The UN chief is “extremely concerned” over renewed hostilities between Armenia and Azerbaijan in the Nagorno-Karabakh conflict zone that erupted on Sunday.
According to news reports, at least 16 people have been killed along the line of contact in the worst fighting between the two former Soviet Republics in four years.
Secretary-General @antonioguterres voices extreme concern over the fresh resumption of hostilities along the line of contact in the Nagorno-Karabakh conflict zone, calling on the sides to immediately stop fighting.— UN Spokesperson (@UN_Spokesperson) September 27, 2020
Full statement here: https://t.co/kDy0tSyTZs
“He condemns the use of force and regrets the loss of life and the toll on the civilian population”, UN Spokesperson Stéphane Dujarric said in a statement.

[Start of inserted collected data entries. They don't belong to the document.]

When beta-Sn (space group #141) (+1.6% biaxial (100) strain at constant perpendicular cell length) is calculated with WC+SOC, the density of states within about 0.2 eV of the Fermi level is 0.507 states/eV per atom and the mean Fermi velocity is 11.87 10⁵ m/s.

We ran r2SCAN on rhombohedral LaYSnSe (space group #160) and found that its density of states within about 0.2 eV of the Fermi level is 0.303 states/eV per atom, its mean Fermi velocity is 4.143 10⁵ m/s, its Drude plasma energy (mean over directions) is 2.159 eV, its Drude plasma energy (in the basal plane) is 2.294 eV, its Drude plasma energy (along c) is 1.860 eV and its resistivity times mean free path, ρλ (mean over directions) is 52.06 10⁻¹⁶ Ω m².

We ran LDA on orthorhombic ScRhPdCu (space group #47) and found that its density of states within about 0.2 eV of the Fermi level is 0.557 states/eV per atom and its mean Fermi velocity is 4.094 10⁵ m/s.

When MgYZnGe2 (space group P3m1) is calculated with LDA, the density of states within about 0.2 eV of the Fermi level is 0.426 states/eV per atom.

We ran optPBE-vdW on tetragonal NaLaYAg (space group #99) and found that its density of states within about 0.2 eV of the Fermi level is 1.020 states/eV per atom.

We ran N12 on monoclinic SrIn4Bi2 (space group #12) (at the lattice parameters of BaIn4Bi2) and found that its density of states within about 0.2 eV of the Fermi level is 0.529 states/eV per atom.

We ran HISS on tetragonal Hf2ZrAl (space group #123) and found that its density of states within about 0.2 eV of the Fermi level is 0.657 states/eV per atom and its mean Fermi velocity is 3.325 10⁵ m/s.

When tetragonal TiTa2Nb3 (space group #123) (+3% [110] uniaxial strain) is calculated with r2SCAN+SOC, the density of states within about 0.2 eV of the Fermi level is 1.607 states/eV per atom, the energy relative to the unstrained cell is 4.324 meV/atom and the uniaxial stress, positive in tension is 2.902 GPa.

When tetragonal Au3AgNi2 (space group #123) is calculated with PBEsol, the density of states within about 0.2 eV of the Fermi level is 1.142 states/eV per atom, the spin polarisation near the Fermi level is -11.70 %, the shear modulus (Hill average) is 34.28 GPa, the Young's modulus (Hill average) is 96.52 GPa, the elastic constant C11 is 198.5 GPa and the elastic constant C12 is 158.3 GPa.

We ran HSEsol on TaWS2Se2 (space group P3m1) (+2% biaxial strain in the (0001) plane) and found that its density of states within about 0.2 eV of the Fermi level is 0.363 states/eV per atom.

When rhombohedral Y2InS (space group #166) is calculated with HSE06, the density of states within about 0.2 eV of the Fermi level is 0.391 states/eV per atom.

We ran r2SCAN on orthorhombic TiAu5 (space group #65) (at 15 GPa) and found that its density of states within about 0.2 eV of the Fermi level is 0.521 states/eV per atom, its spin polarisation near the Fermi level is 24.80 % and its largest spin moment on one atom is 0.725 μB.

We ran HISS on TiNbRu3Al (space group Amm2) and found that its density of states within about 0.2 eV of the Fermi level is 0.094 states/eV per atom.

We ran r2SCAN on monoclinic NiW3B4 (space group #8) (sheared by +5.4% between the [100] and [010] axes) and found that its density of states within about 0.2 eV of the Fermi level is 0.342 states/eV per atom, its energy relative to the unstrained cell is 17.51 meV/atom and its shear stress is 10.50 GPa.

We ran rMS-RPBEl on hexagonal MnAl2Si (space group #194) and found that its density of states within about 0.2 eV of the Fermi level is 0.440 states/eV per atom.

When monoclinic Bi3GaP4 (space group #6) (at the lattice parameters of In3GaP4) is calculated with r2SCAN, the density of states within about 0.2 eV of the Fermi level is 0.316 states/eV per atom.

When Zn2Si (space group Fm-3m) (+2% biaxial strain in the (001) plane) is calculated with LDA, the density of states within about 0.2 eV of the Fermi level is 0.222 states/eV per atom, the mean Fermi velocity is 10.05 10⁵ m/s, the energy relative to the unstrained cell is 4.067 meV/atom and the mean in-plane stress, positive in tension is 1.517 GPa.

We ran SOGGA on orthorhombic Sc2Zn (space group #63) and found that its density of states within about 0.2 eV of the Fermi level is 1.008 states/eV per atom.

When Sn2AsS (space group R-3m) (-3.6% uniaxial strain along [11-20], other dimensions held) is calculated with r2SCAN, the density of states within about 0.2 eV of the Fermi level is 0.432 states/eV per atom, the mean Fermi velocity is 7.486 10⁵ m/s and the uniaxial stress, positive in tension is -3.709 GPa.

When trigonal Hf3Se4Te2 (space group #164) is calculated with BEEF-vdW, the density of states within about 0.2 eV of the Fermi level is 0.191 states/eV per atom.

We ran r2SCAN on Pb4SiGe3 (space group P3m1) (-2.25% biaxial strain in the (10-10) plane) and found that its density of states within about 0.2 eV of the Fermi level is 0.124 states/eV per atom, its energy relative to the unstrained cell is 8.955 meV/atom and its mean in-plane stress, positive in tension is -2.141 GPa.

This latest skirmish between the two countries, which fought a war in the 1990s as the Soviet Union was dissolving, has heightened fears of instability in the South Caucasus, a region that provides crucial transit routes for gas and oil to world markets.
Both States have declared martial law and Armenia ordered the total mobilization of its military, according to media reports.

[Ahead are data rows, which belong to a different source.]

When La4Al3GaO12 (P-1) is calculated with HISS (remark: doubtful), the m_h* (harmonic average over directions) is 1.463 mₑ.

When the (10-10) surface of NaLiNb2Se4 (P-3m1) (9.1 Å film) is calculated with DFT-PBEsol, the E_surf is 1.19 J/m^2.

When a substitutional silicon impurity at the aluminum site (SiAl) (14-fold site) in Al2Ni4TiSc (P4/mmm, No. 123) (1 in 8) is calculated with DFT-r2SCAN, the electronic DOS in a window of about ±0.4 eV centered on the Fermi energy is 0.635 states/eV per atom.

When Ba3Zr2O6 (I4/mmm) is calculated with M11-L (remark: doubtful: the average over energy may be far from the value at the Fermi level itself, and can even change the other way), the electronic DOS in a window of about ±0.4 eV centered on the Fermi energy is 0.162 states/eV per atom.

We ran LAK on a Ge2SeTe(010) slab (Cm, No. 8) (10.1 Å film) and found that its E_vac − E_CBM is 4.01 eV.

We ran DFT (LDA) on Pt2ZnAu (C2/c) and found that its electronic DOS in a window of about ±0.4 eV centered on the Fermi energy is 0.506 states/eV per atom.

We ran DFT-r2SCAN on Co3VZr2 (P6_3/mmc, No. 194) and found that its mean atomic volume is 14.1 Å3/atom.

When a substitutional arsenic impurity at the sulfur site (AsS) (site 5 of 5) in Sn4S5SeTe2 (Pm, No. 6) (1 in 10) is calculated with optPBE-vdW, the electronic DOS in a window of about ±0.4 eV centered on the Fermi energy is 0.244 states/eV per atom.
## tetragonal La2RhPdAs2O2 in P-4m2, tetragonal
r2SCAN results
mean Bader charge (La): 2.01 e
mean Bader charge (Rh): -0.29 e
mean Bader charge (Pd): -0.27 e
mean Bader charge (As): -0.37 e
mean Bader charge (O): -1.36 e

## Mg2Pd4CuSb in R-3m
r2SCAN results
mean Bader charge (Mg): 1.61 e
mean Bader charge (Pd): -0.84 e
mean Bader charge (Cu): 0.04 e
mean Bader charge (Sb): 0.12 e

## tetragonal Ti2CoIr2AuAl2 in P-4m2, tetragonal
r2SCAN results
mean Bader charge (Ti): 1.52 e
mean Bader charge (Co): -0.59 e
mean Bader charge (Ir): -2.49 e
mean Bader charge (Au): -1.33 e
mean Bader charge (Al): 1.92 e

## rhombohedral Ba3Pt8Au intermetallic in R3m, rhombohedral
r2SCAN results
mean Bader charge (Ba): 1.27 e
mean Bader charge (Pt): -0.45 e
mean Bader charge (Au): -0.17 e

## K3Y3TiSe8 in R-3m
r2SCAN+rVV10 results
mean Bader charge (K): 0.80 e
mean Bader charge (Y): 1.96 e
mean Bader charge (Ti): 1.80 e
mean Bader charge (Se): -1.26 e

## sanguite (KCuCl3) in P21/c, monoclinic
r2SCAN+U results
mean Bader charge (K): 0.87 e
mean Bader charge (Cu): 1.02 e
mean Bader charge (Cl): -0.63 e

## triclinic C18H14N2O6 in P-1, triclinic
r2SCAN+rVV10 results
mean Bader charge (C): 0.30 e
mean Bader charge (H): 0.08 e
mean Bader charge (O): -0.95 e
mean Bader charge (N): -0.48 e

## orthorhombic magnesium manganese selenide MgMn3Se4 in Pmn21, orthorhombic
r2SCAN+rVV10 results
mean Bader charge (Mg): 1.65 e
mean Bader charge (Mn): 1.13 e
mean Bader charge (Se): -1.26 e

## monoclinic mercury tin chloride Hg2SnCl6 in C2/c, monoclinic
r2SCAN+rVV10 results
mean Bader charge (Hg): 0.87 e
mean Bader charge (Sn): 1.33 e
mean Bader charge (Cl): -0.51 e

## monoclinic hafnium zinc nitride Hf3ZnN in C2/m, monoclinic
r2SCAN results
mean Bader charge (Hf): 1.07 e
mean Bader charge (Zn): -1.22 e
mean Bader charge (N): -2.00 e

## trigonal CaBiSbO6 in P-31c, trigonal
r2SCAN results
mean Bader charge (Ca): 1.68 e
mean Bader charge (Bi): 2.61 e
mean Bader charge (Sb): 3.03 e
mean Bader charge (O): -1.22 e

## orthorhombic Ag4ZnGa intermetallic in Pnma, orthorhombic
r2SCAN results
mean Bader charge (Ag): -0.12 e
mean Bader charge (Zn): 0.27 e
mean Bader charge (Ga): 0.22 e

## Ba2SrAg3 in P4/mmm
r2SCAN results
mean Bader charge (Ba): 1.12 e
mean Bader charge (Sr): 1.30 e
mean Bader charge (Ag): -1.18 e

## monoclinic cesium potassium beryllium bromide CsKBeBr4 in P21/m, monoclinic
r2SCAN+rVV10 results
mean Bader charge (Cs): 0.86 e
mean Bader charge (K): 0.85 e
mean Bader charge (Be): 1.69 e
mean Bader charge (Br): -0.85 e

## rhombohedral silver gallium oxide AgGaO2 in R3m, rhombohedral
r2SCAN results
mean Bader charge (Ag): 0.56 e
mean Bader charge (Ga): 1.97 e
mean Bader charge (O): -1.27 e

## orthorhombic sodium actinium indium sulfide Na2AcInS4 in Imma, orthorhombic
r2SCAN results
mean Bader charge (Na): 0.86 e
mean Bader charge (In): 1.42 e
mean Bader charge (Ac): 2.06 e
mean Bader charge (S): -1.30 e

“The Secretary-General strongly calls on the sides to immediately stop fighting, de-escalate tensions and return to meaningful negotiations without delay”, Mr. Dujarric said, adding that the UN chief would be speaking to both the President of Azerbaijan and the Prime Minister of Armenia.
Back and forth
The two fought a six-year war over the region until a 1994 truce, but over the years, both countries have blamed the other for ceasefire violations in the enclave and along the border, including in July.

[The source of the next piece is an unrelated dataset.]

First-principles data

Calculations on the reaction CCTBA → C12H9Co2O6* + H* (by C-H scission; CCTBA = dicobalt hexacarbonyl tert-butylacetylene) on clean Ru(0001) (surface cell area 1.01 nm²) with RPBE//r2SCAN+rVV10 (remark: r2SCAN+rVV10 missed its lab check on barriers) yield a transition-state energy (relative to the separated reactants) of -2.25 eV. With r2SCAN+rVV10, we obtain for the reaction Si-O + H2O → Si-OH + H-O of one molecule with one Si-O bond in Na₂Si₂O₅ (amorphous) (single representative site, bond length 1.58 Å, nearest neighbors 4 O for the attacked Si and 1 Si and 3 Na for the leaving O, whose other bonds lie at 92°, 108° and 132° to the breaking bond) (remark: barely checked against measurements; a learned potential made the glass; other bonds change too; probably about 0.2 eV too low, to judge by coupled cluster on molecules; the search is unsure in glasses with a metal; the attacked bond doesn't fully break) a transition-state energy (relative to the free gas and the empty glass) of 0.97 eV. Calculations on the reaction [C4H9O3P]H* + HfCl4 → [C4H9O3P]HfCl3* + HCl at a full inhibitor layer of butylphosphonic acid (bound by BuPO3H2 + OH* → PC4H10O3* + H2O; 3.4 per nm²) on amorphous SiO2 with 4.1 OH per nm² (1.45 nm² cell) with rev-vdW-DF2//r2SCAN+rVV10 (remark: not checked against measurements; an unconfirmed saddle; one patch of a glass that a learned potential made; the slab has a lower form) yield a transition-state energy (relative to the separated reactants) of -0.84 eV and an activation barrier (from the adsorbed state) of 0.78 eV. With rev-vdW-DF2//r2SCAN+rVV10, we obtain for the reaction MoOF4 → MoOF3* + F* at a full inhibitor layer of acetylacetone (enol) (bound by Hacac + OH* → C5H7O2* + H2O; 3.6 per nm²), less one molecule per cell, on amorphous Al2O3 with 7.2 OH per nm² (1.11 nm² cell) (remark: not checked against measurements; from a constrained structure, not a true saddle; one patch of a glass that a learned potential made; the slab has a lower form; the true top may be higher) a transition-state energy (relative to the separated reactants) of -0.68 eV, an activation barrier (from the adsorbed state) of 0.30 eV and a shift of the transition-state energy by the inhibitor (inhibited less uninhibited surface, each at its best site) of -0.24 eV. With ωB97M-V//r2SCAN+rVV10, we obtain for the reaction [C5HF6O2]* + HfCl4 → Cl* + [C5HF6O2]HfCl3 at a full inhibitor layer of hexafluoroacetylacetone (enol) (bound by Hhfac + NH2* → C5HO2F6* + NH3; 1.7 per nm²), less one molecule per cell, on amorphous Si₃N₄ with 4.3×10¹⁴ cm⁻² NH₂ and 4.3×10¹⁴ cm⁻² NH (surface cell area 1.16 nm²) (remark: not checked against measurements; from a constrained structure, not a true saddle; its edge-sharing tetrahedra may be unusually reactive; one patch of a glass that a learned potential made; other bonds change too; the slab has a lower form) a transition-state energy (relative to the separated reactants) of 0.11 eV and an activation barrier (from the adsorbed state) of 2.20 eV. Calculations on the reaction [C5H7O2]* + Hf(NEtMe)4 → NEtMe* + [C5H7O2]Hf(NEtMe)3* (Hf(NEtMe)4 = tetrakis(ethylmethylamido)hafnium) at a full inhibitor layer of acetylacetone (enol) (bound by Hacac → C5H7O2* + ½ H2; 2.7 per nm²) on clean Cu(111) (surface cell area 1.48 nm²) with optB88-vdW//r2SCAN+rVV10 (remark: not checked against measurements; from a constrained structure, not a true saddle) yield a transition-state energy (relative to the separated reactants) of -0.45 eV and an activation barrier (from the adsorbed state) of 0.95 eV. Calculations on the reaction [I]* + HfCl4 → Cl* + [I]HfCl3* at a full inhibitor layer of iodoethane (bound by EtI → C2H5* + I*; 1.7 per nm²), less one molecule per cell, on amorphous HfO₂ with 6.7 OH/nm² (surface cell area 1.19 nm²) with optB88-vdW//r2SCAN+rVV10 (remark: not checked against measurements; one patch of a glass that a learned potential made) yield a transition-state energy (relative to the separated reactants) of -0.35 eV, an activation barrier (from the adsorbed state) of 1.99 eV and a reaction energy (from the separated reactants to the separated products) of 0.16 eV. Calculations on the reaction [C6H5N]H* + ZnEt2 → [C6H5N]ZnEt* + C2H6 (ZnEt2 = diethylzinc) at a full inhibitor layer of aniline (bound by aniline → C6H6N* + ½ H2; 2.6 per nm²) on clean Mo(110) (surface cell area 1.54 nm²) with optB88-vdW//r2SCAN+rVV10 (remark: not checked against measurements) yield a transition-state energy (relative to the separated reactants) of 0.91 eV and a reaction energy (from the separated reactants to the separated products) of -0.91 eV.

In recent months, more than a dozen soldiers and civilians have been killed in the struggle.
Mr. Dujarric underscored that the Secretary-General reiterated his “full support” for the important role of the Organization for Security and Co-operation in Europe (OSCE) Minsk Group Co-Chairs and urged the sides to “work closely with them for an urgent resumption of dialogue without preconditions”.